Exercise details
All that should be output is the block of lines below from the line with "With PBE+D3(BJ), we" to the line with "With DFT (LDA), we", both included, exactly as written.

=-=-=

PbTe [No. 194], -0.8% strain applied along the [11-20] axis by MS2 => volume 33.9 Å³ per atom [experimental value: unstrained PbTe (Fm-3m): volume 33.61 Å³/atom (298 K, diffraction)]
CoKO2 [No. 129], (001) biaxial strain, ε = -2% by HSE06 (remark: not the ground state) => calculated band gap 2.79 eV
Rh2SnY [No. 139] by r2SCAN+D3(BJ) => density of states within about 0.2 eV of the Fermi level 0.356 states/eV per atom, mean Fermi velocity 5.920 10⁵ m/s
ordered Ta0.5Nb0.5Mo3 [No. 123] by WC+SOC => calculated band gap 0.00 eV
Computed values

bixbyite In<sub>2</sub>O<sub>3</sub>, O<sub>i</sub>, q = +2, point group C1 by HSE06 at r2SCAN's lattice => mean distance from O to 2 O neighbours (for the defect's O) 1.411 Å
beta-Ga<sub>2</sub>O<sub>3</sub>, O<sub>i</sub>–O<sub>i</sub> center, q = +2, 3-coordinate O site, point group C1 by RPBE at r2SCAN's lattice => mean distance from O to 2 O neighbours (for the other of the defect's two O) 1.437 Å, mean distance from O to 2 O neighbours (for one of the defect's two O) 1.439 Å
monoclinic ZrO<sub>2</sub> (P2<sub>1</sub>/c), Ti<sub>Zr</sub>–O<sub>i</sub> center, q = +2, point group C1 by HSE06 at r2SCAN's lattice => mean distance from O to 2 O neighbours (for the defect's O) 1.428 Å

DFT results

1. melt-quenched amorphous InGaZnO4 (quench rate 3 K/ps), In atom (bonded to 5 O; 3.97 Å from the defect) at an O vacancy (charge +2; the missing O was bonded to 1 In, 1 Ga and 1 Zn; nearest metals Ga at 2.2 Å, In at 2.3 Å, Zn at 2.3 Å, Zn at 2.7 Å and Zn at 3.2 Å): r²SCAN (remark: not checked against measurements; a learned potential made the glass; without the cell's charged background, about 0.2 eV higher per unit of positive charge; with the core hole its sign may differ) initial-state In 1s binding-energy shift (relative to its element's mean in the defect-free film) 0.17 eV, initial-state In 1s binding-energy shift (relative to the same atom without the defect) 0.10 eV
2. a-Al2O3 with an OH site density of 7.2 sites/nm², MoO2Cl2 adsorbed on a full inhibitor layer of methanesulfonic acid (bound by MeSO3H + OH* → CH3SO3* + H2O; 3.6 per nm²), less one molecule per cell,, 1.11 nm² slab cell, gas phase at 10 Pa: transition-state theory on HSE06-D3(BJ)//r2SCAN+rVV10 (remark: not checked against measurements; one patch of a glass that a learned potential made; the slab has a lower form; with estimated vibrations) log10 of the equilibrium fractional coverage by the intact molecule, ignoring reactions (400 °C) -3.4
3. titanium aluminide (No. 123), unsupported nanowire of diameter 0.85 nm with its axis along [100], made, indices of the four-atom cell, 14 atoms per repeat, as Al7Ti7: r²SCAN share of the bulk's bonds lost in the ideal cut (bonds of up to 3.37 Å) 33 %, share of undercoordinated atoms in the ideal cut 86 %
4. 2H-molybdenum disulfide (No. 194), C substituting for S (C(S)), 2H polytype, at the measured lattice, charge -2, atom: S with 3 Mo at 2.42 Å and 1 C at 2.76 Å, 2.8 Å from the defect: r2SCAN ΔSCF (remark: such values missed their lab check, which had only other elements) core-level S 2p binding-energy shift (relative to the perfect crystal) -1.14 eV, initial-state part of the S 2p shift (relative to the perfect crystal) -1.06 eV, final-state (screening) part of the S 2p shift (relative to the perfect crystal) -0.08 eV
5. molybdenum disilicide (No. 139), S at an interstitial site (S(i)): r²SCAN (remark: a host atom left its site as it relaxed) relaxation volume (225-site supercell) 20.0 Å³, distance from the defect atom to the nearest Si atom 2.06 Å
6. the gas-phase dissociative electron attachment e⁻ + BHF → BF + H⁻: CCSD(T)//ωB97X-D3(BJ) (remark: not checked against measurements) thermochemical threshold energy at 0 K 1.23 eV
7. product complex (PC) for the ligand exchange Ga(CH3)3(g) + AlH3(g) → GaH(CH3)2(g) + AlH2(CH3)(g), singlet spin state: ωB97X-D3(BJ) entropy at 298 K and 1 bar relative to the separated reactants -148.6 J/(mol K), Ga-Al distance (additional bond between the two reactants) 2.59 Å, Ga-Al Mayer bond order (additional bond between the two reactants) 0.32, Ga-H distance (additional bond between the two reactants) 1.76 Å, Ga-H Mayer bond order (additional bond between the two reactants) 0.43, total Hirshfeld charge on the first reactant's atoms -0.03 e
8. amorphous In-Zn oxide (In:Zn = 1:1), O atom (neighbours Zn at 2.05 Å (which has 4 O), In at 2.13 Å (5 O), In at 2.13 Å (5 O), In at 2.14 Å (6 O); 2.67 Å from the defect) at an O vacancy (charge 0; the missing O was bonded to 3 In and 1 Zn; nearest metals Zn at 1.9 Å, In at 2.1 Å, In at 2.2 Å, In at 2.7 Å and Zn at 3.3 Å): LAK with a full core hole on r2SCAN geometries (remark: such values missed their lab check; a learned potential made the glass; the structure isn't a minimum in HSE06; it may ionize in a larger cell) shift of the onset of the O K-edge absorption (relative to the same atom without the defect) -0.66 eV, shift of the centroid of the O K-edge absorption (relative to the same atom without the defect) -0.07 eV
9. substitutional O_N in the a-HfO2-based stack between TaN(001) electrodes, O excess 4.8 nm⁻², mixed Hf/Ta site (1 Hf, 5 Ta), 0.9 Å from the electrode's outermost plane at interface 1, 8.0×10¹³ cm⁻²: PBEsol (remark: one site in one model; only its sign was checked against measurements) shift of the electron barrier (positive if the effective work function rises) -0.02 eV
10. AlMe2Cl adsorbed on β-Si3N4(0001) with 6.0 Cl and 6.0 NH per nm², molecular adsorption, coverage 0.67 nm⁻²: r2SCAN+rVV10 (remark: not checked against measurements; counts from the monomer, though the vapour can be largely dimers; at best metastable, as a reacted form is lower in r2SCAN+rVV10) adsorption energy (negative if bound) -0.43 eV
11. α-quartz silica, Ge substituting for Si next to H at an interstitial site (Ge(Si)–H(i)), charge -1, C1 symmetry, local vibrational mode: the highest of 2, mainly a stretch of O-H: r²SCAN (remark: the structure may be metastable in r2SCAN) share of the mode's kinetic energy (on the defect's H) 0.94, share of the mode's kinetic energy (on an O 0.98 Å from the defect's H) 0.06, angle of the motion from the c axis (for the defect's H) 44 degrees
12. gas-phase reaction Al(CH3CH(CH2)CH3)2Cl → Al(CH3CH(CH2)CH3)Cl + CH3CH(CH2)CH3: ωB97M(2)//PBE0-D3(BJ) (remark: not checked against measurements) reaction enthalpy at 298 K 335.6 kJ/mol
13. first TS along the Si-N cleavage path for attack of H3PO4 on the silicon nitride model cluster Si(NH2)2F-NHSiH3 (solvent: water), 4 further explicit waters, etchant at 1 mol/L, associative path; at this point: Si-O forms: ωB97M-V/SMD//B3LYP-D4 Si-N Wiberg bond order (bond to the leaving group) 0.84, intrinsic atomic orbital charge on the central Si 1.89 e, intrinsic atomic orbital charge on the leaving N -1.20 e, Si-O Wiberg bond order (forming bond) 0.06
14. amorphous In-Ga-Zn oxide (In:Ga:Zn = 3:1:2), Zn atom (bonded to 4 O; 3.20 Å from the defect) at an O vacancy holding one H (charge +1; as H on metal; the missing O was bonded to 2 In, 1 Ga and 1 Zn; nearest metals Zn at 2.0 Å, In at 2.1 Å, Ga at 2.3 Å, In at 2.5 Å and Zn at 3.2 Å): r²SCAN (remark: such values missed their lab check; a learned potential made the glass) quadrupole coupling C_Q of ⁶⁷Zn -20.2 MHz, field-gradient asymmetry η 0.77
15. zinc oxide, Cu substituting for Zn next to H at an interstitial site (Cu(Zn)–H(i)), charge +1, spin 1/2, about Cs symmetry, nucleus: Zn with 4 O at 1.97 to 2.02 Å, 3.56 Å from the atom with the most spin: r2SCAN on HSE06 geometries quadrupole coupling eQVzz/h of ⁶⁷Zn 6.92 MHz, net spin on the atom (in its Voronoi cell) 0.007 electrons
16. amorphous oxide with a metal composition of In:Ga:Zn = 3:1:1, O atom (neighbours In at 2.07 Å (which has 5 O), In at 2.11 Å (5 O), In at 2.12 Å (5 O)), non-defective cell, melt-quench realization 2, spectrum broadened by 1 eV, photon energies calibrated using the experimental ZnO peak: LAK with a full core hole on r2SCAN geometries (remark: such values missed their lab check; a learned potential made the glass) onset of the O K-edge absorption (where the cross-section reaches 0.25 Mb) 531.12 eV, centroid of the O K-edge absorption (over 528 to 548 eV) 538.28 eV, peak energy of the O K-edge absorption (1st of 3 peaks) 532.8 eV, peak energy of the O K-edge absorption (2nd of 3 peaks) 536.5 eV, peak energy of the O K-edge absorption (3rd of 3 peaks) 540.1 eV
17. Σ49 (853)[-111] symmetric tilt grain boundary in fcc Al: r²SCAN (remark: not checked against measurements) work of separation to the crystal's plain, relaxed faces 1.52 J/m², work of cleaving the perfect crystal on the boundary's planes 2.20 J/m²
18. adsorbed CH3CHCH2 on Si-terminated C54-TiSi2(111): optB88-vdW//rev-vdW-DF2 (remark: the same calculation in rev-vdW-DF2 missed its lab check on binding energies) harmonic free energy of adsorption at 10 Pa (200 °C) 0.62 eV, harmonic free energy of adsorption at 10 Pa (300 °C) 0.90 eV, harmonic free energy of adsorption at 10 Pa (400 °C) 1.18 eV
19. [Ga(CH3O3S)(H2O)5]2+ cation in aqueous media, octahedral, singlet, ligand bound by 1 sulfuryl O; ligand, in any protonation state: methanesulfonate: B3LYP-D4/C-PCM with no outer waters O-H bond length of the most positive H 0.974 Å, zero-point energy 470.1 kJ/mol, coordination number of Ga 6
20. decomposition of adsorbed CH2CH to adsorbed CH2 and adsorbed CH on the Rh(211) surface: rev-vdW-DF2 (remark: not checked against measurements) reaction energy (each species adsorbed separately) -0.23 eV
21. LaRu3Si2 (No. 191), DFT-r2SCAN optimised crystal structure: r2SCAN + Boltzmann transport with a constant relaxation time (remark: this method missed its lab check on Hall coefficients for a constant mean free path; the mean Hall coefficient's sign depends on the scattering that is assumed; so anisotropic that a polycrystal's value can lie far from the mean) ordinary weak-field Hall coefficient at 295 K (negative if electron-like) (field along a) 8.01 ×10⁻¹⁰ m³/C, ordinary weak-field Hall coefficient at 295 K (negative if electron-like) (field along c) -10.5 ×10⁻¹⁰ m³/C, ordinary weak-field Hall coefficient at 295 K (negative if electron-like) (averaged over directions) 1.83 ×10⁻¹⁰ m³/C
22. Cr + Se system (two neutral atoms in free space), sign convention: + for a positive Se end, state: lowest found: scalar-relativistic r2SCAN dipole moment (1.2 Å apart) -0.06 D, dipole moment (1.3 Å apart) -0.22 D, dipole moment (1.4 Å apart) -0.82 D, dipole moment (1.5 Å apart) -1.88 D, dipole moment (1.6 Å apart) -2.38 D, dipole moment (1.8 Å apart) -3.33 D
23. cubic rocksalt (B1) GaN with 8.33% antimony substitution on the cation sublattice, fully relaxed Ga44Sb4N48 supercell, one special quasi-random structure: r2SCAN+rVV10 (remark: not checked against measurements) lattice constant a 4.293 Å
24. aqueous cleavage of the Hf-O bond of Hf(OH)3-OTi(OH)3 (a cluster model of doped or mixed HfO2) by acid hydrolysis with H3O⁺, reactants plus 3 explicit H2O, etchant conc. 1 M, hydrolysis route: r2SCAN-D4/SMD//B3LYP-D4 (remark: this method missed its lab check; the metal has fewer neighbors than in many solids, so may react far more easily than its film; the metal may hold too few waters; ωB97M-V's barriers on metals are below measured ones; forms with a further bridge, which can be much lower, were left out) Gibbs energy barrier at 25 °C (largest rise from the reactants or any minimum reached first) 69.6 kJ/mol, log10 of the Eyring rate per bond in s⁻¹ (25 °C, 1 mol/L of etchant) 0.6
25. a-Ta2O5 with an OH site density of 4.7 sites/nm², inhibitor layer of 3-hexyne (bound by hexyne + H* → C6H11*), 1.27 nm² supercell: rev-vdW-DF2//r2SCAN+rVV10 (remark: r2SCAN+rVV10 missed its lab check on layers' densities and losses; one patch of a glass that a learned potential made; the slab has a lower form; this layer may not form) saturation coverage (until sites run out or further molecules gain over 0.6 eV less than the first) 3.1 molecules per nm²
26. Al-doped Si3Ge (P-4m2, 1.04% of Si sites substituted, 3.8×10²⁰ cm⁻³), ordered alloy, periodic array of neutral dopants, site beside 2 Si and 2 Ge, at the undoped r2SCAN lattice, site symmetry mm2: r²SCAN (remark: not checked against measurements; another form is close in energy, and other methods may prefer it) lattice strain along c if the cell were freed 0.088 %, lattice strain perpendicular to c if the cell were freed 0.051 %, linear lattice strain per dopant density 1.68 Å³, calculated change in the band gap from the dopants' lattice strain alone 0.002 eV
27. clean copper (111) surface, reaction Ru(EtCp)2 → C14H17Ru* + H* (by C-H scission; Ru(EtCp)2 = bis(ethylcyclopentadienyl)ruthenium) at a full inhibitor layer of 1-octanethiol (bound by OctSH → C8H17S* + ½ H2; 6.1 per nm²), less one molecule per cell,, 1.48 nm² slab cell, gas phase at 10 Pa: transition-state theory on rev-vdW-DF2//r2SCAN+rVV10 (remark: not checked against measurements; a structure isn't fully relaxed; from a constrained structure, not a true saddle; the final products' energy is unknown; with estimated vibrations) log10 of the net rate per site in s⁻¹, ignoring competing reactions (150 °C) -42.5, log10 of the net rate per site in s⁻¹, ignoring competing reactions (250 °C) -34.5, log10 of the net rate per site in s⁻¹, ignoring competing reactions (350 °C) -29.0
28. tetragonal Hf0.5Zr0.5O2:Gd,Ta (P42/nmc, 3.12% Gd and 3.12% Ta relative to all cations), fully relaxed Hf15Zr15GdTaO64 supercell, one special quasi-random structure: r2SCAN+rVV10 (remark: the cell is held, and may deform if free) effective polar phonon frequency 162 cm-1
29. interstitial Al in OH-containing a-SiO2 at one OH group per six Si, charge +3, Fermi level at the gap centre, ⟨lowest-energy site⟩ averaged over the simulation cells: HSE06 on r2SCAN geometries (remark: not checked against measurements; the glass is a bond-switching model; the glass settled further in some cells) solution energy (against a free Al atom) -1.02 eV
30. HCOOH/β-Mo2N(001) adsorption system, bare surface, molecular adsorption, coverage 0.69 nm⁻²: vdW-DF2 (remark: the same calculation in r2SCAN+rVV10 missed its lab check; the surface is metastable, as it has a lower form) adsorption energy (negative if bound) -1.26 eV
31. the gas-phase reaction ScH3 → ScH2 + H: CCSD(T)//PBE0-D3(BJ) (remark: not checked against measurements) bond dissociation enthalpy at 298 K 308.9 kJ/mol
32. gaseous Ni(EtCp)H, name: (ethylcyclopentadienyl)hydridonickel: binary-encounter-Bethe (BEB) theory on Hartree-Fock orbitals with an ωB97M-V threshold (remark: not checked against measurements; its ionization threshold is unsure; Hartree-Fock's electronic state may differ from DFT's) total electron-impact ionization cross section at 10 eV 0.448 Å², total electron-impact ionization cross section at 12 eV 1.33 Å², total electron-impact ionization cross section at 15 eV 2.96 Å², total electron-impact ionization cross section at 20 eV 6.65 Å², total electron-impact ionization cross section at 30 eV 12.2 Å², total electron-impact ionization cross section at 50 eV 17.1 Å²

=-=-=

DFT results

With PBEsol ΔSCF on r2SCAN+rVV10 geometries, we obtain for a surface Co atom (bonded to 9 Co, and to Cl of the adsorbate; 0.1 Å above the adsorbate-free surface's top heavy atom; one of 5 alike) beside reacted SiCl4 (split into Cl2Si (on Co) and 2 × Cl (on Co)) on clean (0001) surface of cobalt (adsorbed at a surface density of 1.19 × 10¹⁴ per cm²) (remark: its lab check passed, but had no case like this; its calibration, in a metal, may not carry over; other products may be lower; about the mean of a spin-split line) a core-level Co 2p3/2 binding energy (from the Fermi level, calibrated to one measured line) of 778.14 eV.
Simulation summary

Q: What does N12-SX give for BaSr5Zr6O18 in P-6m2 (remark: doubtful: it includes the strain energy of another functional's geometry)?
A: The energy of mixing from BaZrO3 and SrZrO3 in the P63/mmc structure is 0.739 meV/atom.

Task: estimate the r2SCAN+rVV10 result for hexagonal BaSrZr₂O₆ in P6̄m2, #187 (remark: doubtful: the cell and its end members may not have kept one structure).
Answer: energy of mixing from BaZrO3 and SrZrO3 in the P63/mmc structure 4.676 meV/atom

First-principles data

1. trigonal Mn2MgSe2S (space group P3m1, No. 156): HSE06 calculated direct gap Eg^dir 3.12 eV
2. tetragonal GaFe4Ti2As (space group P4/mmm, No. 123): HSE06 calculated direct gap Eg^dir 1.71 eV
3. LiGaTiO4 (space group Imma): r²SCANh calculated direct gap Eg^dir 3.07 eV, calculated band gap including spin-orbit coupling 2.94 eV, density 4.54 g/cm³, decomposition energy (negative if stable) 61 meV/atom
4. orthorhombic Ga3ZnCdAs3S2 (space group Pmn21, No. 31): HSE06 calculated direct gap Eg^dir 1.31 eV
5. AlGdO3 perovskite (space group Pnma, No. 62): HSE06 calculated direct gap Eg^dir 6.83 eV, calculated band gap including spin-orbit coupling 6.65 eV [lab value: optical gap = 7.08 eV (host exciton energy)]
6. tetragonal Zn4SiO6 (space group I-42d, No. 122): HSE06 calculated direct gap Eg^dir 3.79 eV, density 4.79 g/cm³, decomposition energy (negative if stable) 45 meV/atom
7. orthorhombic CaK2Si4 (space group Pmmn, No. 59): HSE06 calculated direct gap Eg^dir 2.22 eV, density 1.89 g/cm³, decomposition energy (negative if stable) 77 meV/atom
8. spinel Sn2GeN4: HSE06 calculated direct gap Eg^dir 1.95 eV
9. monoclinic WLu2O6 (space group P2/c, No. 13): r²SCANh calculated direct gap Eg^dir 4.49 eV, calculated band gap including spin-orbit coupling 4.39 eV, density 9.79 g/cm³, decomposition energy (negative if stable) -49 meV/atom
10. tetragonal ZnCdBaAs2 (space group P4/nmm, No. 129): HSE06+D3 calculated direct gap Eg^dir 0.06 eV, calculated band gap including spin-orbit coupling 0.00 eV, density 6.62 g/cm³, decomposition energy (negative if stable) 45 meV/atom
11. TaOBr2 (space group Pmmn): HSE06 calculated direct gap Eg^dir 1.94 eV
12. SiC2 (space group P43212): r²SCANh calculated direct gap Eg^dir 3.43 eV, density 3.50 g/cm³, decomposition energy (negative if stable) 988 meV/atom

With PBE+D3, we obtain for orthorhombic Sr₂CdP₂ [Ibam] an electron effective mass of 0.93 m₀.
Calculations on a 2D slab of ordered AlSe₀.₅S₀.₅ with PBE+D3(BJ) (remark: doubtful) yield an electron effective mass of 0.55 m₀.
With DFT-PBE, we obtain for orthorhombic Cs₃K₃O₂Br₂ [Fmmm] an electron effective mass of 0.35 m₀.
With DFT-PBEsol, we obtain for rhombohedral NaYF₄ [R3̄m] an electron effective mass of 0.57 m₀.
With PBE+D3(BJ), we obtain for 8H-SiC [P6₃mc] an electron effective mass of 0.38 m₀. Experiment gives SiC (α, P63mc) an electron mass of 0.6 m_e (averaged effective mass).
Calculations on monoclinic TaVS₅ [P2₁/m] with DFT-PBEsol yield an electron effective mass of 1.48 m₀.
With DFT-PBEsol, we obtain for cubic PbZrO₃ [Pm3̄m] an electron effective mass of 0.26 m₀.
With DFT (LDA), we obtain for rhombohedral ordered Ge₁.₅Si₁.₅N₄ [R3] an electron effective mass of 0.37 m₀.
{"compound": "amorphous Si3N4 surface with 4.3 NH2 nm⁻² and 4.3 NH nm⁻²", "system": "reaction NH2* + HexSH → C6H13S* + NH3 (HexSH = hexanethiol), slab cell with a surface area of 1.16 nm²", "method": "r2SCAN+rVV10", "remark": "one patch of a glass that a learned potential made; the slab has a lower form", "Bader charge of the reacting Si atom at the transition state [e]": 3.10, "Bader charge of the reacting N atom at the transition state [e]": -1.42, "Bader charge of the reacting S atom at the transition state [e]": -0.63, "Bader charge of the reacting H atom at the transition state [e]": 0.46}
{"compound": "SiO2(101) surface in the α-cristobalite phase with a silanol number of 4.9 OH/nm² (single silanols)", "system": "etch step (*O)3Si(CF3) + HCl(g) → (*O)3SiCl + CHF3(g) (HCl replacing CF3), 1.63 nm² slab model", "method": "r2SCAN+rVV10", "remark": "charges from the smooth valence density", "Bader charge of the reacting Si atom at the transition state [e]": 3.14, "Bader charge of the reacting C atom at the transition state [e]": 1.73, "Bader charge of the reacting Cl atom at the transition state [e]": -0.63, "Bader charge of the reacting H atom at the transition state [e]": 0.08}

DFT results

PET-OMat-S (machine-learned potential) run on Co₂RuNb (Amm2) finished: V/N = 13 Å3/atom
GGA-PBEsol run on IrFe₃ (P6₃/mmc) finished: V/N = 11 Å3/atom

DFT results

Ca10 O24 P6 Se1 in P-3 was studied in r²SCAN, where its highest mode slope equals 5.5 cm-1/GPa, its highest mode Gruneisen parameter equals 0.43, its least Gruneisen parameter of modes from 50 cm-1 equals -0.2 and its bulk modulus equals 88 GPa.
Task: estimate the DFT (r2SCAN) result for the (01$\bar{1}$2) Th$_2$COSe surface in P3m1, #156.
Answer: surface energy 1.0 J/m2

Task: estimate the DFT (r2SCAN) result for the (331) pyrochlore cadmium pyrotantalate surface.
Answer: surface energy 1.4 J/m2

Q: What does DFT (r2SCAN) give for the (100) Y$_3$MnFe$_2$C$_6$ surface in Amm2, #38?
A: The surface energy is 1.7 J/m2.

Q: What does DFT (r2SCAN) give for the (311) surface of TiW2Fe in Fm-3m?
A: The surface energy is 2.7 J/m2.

=-=-=

Solved problem
With PBE+D3(BJ), we obtain for 8H-SiC [P6₃mc] an electron effective mass of 0.38 m₀. Experiment gives SiC (α, P63mc) an electron mass of 0.6 m_e (averaged effective mass).
Calculations on monoclinic TaVS₅ [P2₁/m] with DFT-PBEsol yield an electron effective mass of 1.48 m₀.
With DFT-PBEsol, we obtain for cubic PbZrO₃ [Pm3̄m] an electron effective mass of 0.26 m₀.
With DFT (LDA), we obtain for rhombohedral ordered Ge₁.₅Si₁.₅N₄ [R3] an electron effective mass of 0.37 m₀.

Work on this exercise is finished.